Opening act Phox, a sextet from Wisconsin, played a mix of alternative music led by Monica Martin, a singer with a delicate, fluid falsetto. The band’s vocalist, keyboard player and lead guitarist displayed great harmony. Phox played slow, powerful songs that were beautiful in their simplicity.

When Paolo Nutini took the stage, he roused the crowd, opening with “Scream (Funk My Life Up),” an energetic dose of soul. He sang with charisma, swagger and intense passion. His raspy voice fit perfectly with each song. Nutini channeled the raw energy of a rock singer and combined it with the subject matter and stylings of soul and pop, creating a sound all his own.
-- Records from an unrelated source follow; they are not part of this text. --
formula & space group & system & expt. & theory & remark & result \\
\hline
Te$_{2}$Br & No. 62 & bromine-site chlorine (Cl$_{\mathrm{Br}}$) (site 2 of 2), on 1 of 16 sublattice sites & undoped Te2Br (phase not stated): band gap = 0.6 eV (single crystal, electrical conductivity vs temperature) & DD-r2SCANH & - & calculated largest energy gap near the Fermi level 0.829 eV; calculated E$_{LUMO}$ − E$_{HOMO}$ 0.829 eV \\
RbAuI$_{4}$O$_{12}$ & No. 1 & neutral oxygen vacancy (V$_{\mathrm{O}}$) (site 3 of 6), 36-atom simulation cell & undoped RbAuI4O12 (C2): band gap = 2.5 eV & hybrid DFT (HSE06) & - & calculated largest energy gap near the Fermi level 2.702 eV; calculated E$_{LUMO}$ − E$_{HOMO}$ 2.702 eV \\
K$_{2}$NaCrF$_{6}$ & No. 225 & chromium-site tin (Sn$_{\mathrm{Cr}}$), on 1 of 4 sublattice sites & - & DSH & - & calculated largest energy gap near the Fermi level 5.861 eV; calculated E$_{LUMO}$ − E$_{HOMO}$ 4.054 eV; cell spin magnetic moment 10 μB; maximum spin magnetic moment on a single atom 2.644 μB \\
RbP$_{2}$H$_{3}$O$_{6}$ & No. 2 & - & - & GW (G0W0@r2SCAN) & - & calculated largest energy gap near the Fermi level 8.471 eV; calculated E$_{LUMO}$ − E$_{HOMO}$ 8.471 eV \\
HgSe & - & two-dimensional crystal & - & DFT (r2SCAN) & - & calculated largest energy gap near the Fermi level 1.302 eV; calculated E$_{LUMO}$ − E$_{HOMO}$ 1.302 eV \\
chalcopyrite AgAlS2 & I-42d & Ti substituting for Ag, 1 in 10 & undoped AgAlS2 (chalcopyrite, I-42d): band gap = 3.13 eV & DFT (r2SCAN) & - & calculated largest energy gap near the Fermi level 2.051 eV \\
zircon-type LaVO$_{4}$ & - & - & LaVO4 (monoclinic monazite, P21/c): band gap = 3.5 eV (powder) & rSCAN & - & calculated largest energy gap near the Fermi level 3.431 eV; calculated E$_{LUMO}$ − E$_{HOMO}$ 3.431 eV \\
beta-HCoO$_{2}$ & - & neutral cobalt vacancy (V$_{\mathrm{Co}}$), 64-atom simulation cell & - & DFT (r2SCAN) & doubtful: the cell's symmetry or starting geometry may have kept it from a lower structure & calculated largest energy gap near the Fermi level 1.205 eV; calculated E$_{LUMO}$ − E$_{HOMO}$ 0.000 eV \\
hexagonal GdInO$_{3}$ & - & indium-site germanium (Ge$_{\mathrm{In}}$), on 1 of 6 sublattice sites & - & DFT (r2SCAN) & - & calculated largest energy gap near the Fermi level 2.251 eV; calculated E$_{LUMO}$ − E$_{HOMO}$ 0.000 eV \\
ordered In$_{0.75}$Al$_{0.25}$As$_{0.5}$Sb$_{0.5}$ & No. 8 & - & - & hybrid DFT (HSE06) & - & calculated largest energy gap near the Fermi level 0.345 eV; calculated E$_{LUMO}$ − E$_{HOMO}$ 0.345 eV \\
La3CuSiS7 & P63 & Se substituting for S (site 3 of 3), 1 in 28 & - & hybrid DFT (HSE06) & - & calculated largest energy gap near the Fermi level 2.648 eV; calculated E$_{LUMO}$ − E$_{HOMO}$ 2.648 eV \\
Cd6SSeTe4 & P3m1, #156 & neutral antisite Se on the Te sublattice (Se_Te) (site 1 of 4), 36 atoms/cell & - & HSE12 & - & calculated largest energy gap near the Fermi level 1.324 eV; calculated E$_{LUMO}$ − E$_{HOMO}$ 1.324 eV \\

Nutini’s band enriched his diverse musical style, consisting of exuberant, lively rock and soul songs tempered by slower, heartfelt pop ballads. A trumpeter and saxophonist added soul, while a keyboardist and backing singer gave a gospel flair to the pop songs.

The Scottish singer-songwriter performed “Someone Like You,” a sincere, melodious ballad complemented by subtle harmony with his drummer and rhythm guitarist. The song transitioned perfectly in to “Better Man,” during which he strummed an acoustic guitar and evoked ‘70s blue-eyed soul.

He reworked the sound of “Pencil Full of Lead,” a syncopated track from his second album. The recorded version is heavily influenced by the New Orleans brass-band style, whereas the live version sounds like pop with a rock edge.

Nothing was going to bring down Nutini’s unstoppable energy on the intense breakdown of the bridge, “Best of all, I got my baby.”

Nutini used a sample of Charlie Chaplin’s final speech from “The Great Dictator” in a standout performance of “Iron Sky.” The third single off of his most recent album, “Caustic Love,” allowed him to unleash his inner Roger Daltrey. The prominent sample was a fitting musical accompaniment to the lyrics “I will rise.”

Nutini closed the show with an acoustic rendition of “Last Request,” a sultry, moving plea for love from his first album. After he sung the lyrics, “I just want you closer, is that alright,” a crowd member responded with a resounding “Yes!” He encouraged the crowd to sing along with a friendly nod.

After his four-song encore, Nutini took a Scottish flag from fans who had been enthusiastically waving it throughout his set. He donned it as a cape and exited stage left.